Kinetics-Informed Neural Networks

TL;DR

This paper introduces a neural network-based framework for solving inverse kinetic ODEs in chemical reaction modeling, enabling the estimation of kinetic parameters from transient data and aiding in reaction mechanism elucidation.

Contribution

It presents a novel algebraic framework and a multi-objective optimization approach for training neural networks to estimate kinetic parameters from synthetic transient data.

Findings

Neural networks can accurately estimate kinetic parameters from synthetic data.

The methodology is robust against statistical noise in the data.
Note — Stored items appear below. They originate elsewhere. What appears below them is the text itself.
Machine-learning estimates, not calculations

According to ML-HSE06 hybrid DFT, the B_{Al}–Zr_{Al} center in theta-Al2O3 has a complex binding energy for B_{Al}^{×} + Zr_{Al}^{×} -> (B_{Al}–Zr_{Al})^{×} (isolated defects minus complex) of 0.47 eV.
At the ML-HSE06 hybrid DFT level, Mg on Hf's site next to P on Hf's site in monoclinic HfO2 in P21/c shows a complex binding energy for Fermi level in the middle of the gap (isolated defects minus complex) of 0.96 eV.
At the ML-HSE06 hybrid DFT level, the Cr_{Si}–Cr_{i} center in Si shows a complex binding energy for Cr_{Si}^{×} + Cr_{i}^{×} -> (Cr_{Si}–Cr_{i})^{×} (isolated defects minus complex) of 0.81 eV.
According to surrogate HSE06 hybrid DFT, the Ge_{Ga}–Mn_{i} center in GaN has a complex binding energy for Fermi level at the conduction band minimum (isolated defects minus complex) of 0.14 eV.
According to ML-estimated HSE06 hybrid DFT, the N_{O}–Cu_{i} center in low quartz (SiO2) has a complex binding energy for N_{O}^{×} + Cu_{i}^{••} -> (N_{O}–Cu_{i})^{••} (isolated defects minus complex) of 0.68 eV.
According to ML-HSE06 hybrid DFT, the Al_{Si}–P_{C} center in β-SiC has a complex binding energy for Al_{Si}′ + P_{C}^{•} -> (Al_{Si}–P_{C})^{×} (isolated defects minus complex) of 0.52 eV.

However they are worded, all statements below give machine-learned estimates of the named method's results, not calculations or measurements. Some random noise has been added.

For a system consisting of a bromine–sodium defect pair (Br(Si)–Na(i)) in diamond cubic Si, the ML-predicted HSE06 binding energy (positive if they attract) (between neutral defects) is about 1.6 eV.
With ML-predicted HSE06, the pair binding energy (positive means attraction) for neutral defects for Fe on Ge's site next to Se on Ge's site in zinc-blende SiGe (F-43m, an ordered alloy) is 1.87 eV.
In the case of interstitial Ti trapped by a single Te4V defect in α-Ge, the sequential binding energy (energy with which the preformed neutral cluster holds one further neutral interstitial) from ML-predicted HSE06 is about 1.1 eV.
Density functional theory with ML-predicted HSE06 puts the binding energy (positive if they attract) (between neutral defects) for Zn on Si's site next to Zr on Si's site in diamond cubic Si (Fd-3m) at about 1.3 eV.
The pair binding energy for neutral defects (positive means attraction) obtained with ML-predicted HSE06 for a B–Cu defect pair (B(Ge)–Cu(i)) in Ge is 1.1 eV.
With the ML-predicted HSE06 functional, the neutral-interstitial binding energy for an interstitial Ag atom bound to the Be3V cluster in Si works out to about 3.6 eV.
With exchange and correlation described by ML-predicted HSE06, the association energy for neutral defects (positive means attraction) for the Nb-Zr pair (Nb_Si–Zr_Si) in Si is 2.5 eV.
With the ML-predicted HSE06 functional, the interstitial-to-cluster binding energy for the defect in α-germanium made by adding a single W interstitial to a cluster of three B substituted next to a vacancy (remark: all defects neutral) works out to about 5.2 eV.
Applied to the vacancy-dopant cluster C3InV in diamond cubic Si (Fd-3m), ML-predicted HSE06 gives the cluster binding energy (isolated neutral vacancy and dopants minus the neutral cluster) as 2.7 eV.
Our ML-predicted HSE06 estimate of the capture energy (drop in energy on adding one neutral interstitial to the neutral cluster) for the defect in diamond-cubic Ge made by adding the B interstitial to a vacant site bordered by one Si in substitutional positions is about 6.13 eV.
According to ML-predicted HSE06, the attachment energy (one extra neutral interstitial joining a neutral cluster, positive if bound) for Sc at an interstitial site held at the Ge2V cluster in diamond cubic Si (Fd-3m) equals about 3.2 eV.
Here the total binding energy (fully separated minus clustered, neutral charge states throughout) for the BeZnV complex in diamond cubic silicon is given by ML-predicted HSE06 as 3.54 eV.
Estimates for ideal, clean interfaces

Within surrogate r2SCAN+rVV10, the TiSi2(021) [Cmcm]/hexagonal BaAg5(11-21) interface is found to have a work of separation of 1.89 J/m². I4/mmm Ba2ZnN2(001) on Fd-3m ZnGa2O4(100) was studied in surrogate r2SCAN+rVV10, where its work of separation equals 1.95 J/m². Within surrogate r2SCAN+rVV10, the tetragonal InGaAs2(112) [zincblende (110)]/body-centered cubic Ag3PO4(110) interface is found to have a work of separation of 1.12 J/m². the cubic Nb3Al2C(100)/monoclinic NbAs2(20-1) interface was studied in surrogate r2SCAN+rVV10, where its work of separation equals 2.8 J/m².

Machine-learning estimates, not calculations

1. bulk 2H-MoS2, complex of a Ti_Mo substitution and substitutional yttrium on the molybdenum sublattice: surrogate HSE06 binding energy (positive if they attract) (Ti_Mo(0) + Y_Mo(-1) → Ti_Mo–Y_Mo(-1)) 0.39 eV
2. fcc Ir, Na_Ir–V_Ir complex: estimated r2SCAN migration barrier 2.55 eV
3. anatase TiO2 (I41/amd), Te on O's site next to a vacancy of Ti: surrogate HSE06 (remark: shallow levels aren't counted) +4/+2 thermodynamic level (from VBM) 1.94 eV
4. wurtzite AlN (P63mc), nearest-neighbour pair of Sn on the Al sublattice and one C atom in an interstitial position: surrogate HSE06 (remark: shallow levels aren't counted) ε(0/-1) above the valence band maximum 3.22 eV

It facilitates reaction mechanism elucidation from transient kinetic measurements.

Abstract

Chemical kinetics and reaction engineering consists of the phenomenological framework for the disentanglement of reaction mechanisms, optimization of reaction performance and the rational design of chemical processes. Here, we utilize feed-forward artificial neural networks as basis functions to solve ordinary differential equations (ODEs) constrained by differential algebraic equations (DAEs) that describe microkinetic models (MKMs). We present an algebraic framework for the mathematical description and classification of reaction networks, types of elementary reaction, and chemical species. Under this framework, we demonstrate that the simultaneous training of neural nets and kinetic model parameters in a regularized multi-objective optimization setting leads to the solution of the inverse problem through the estimation of kinetic parameters from synthetic experimental data. We analyze a set of scenarios to establish the extent to which kinetic parameters can be retrieved from transient kinetic data, and assess the robustness of the methodology with respect to statistical noise. This approach to inverse kinetic ODEs can assist in the elucidation of reaction mechanisms based on transient data.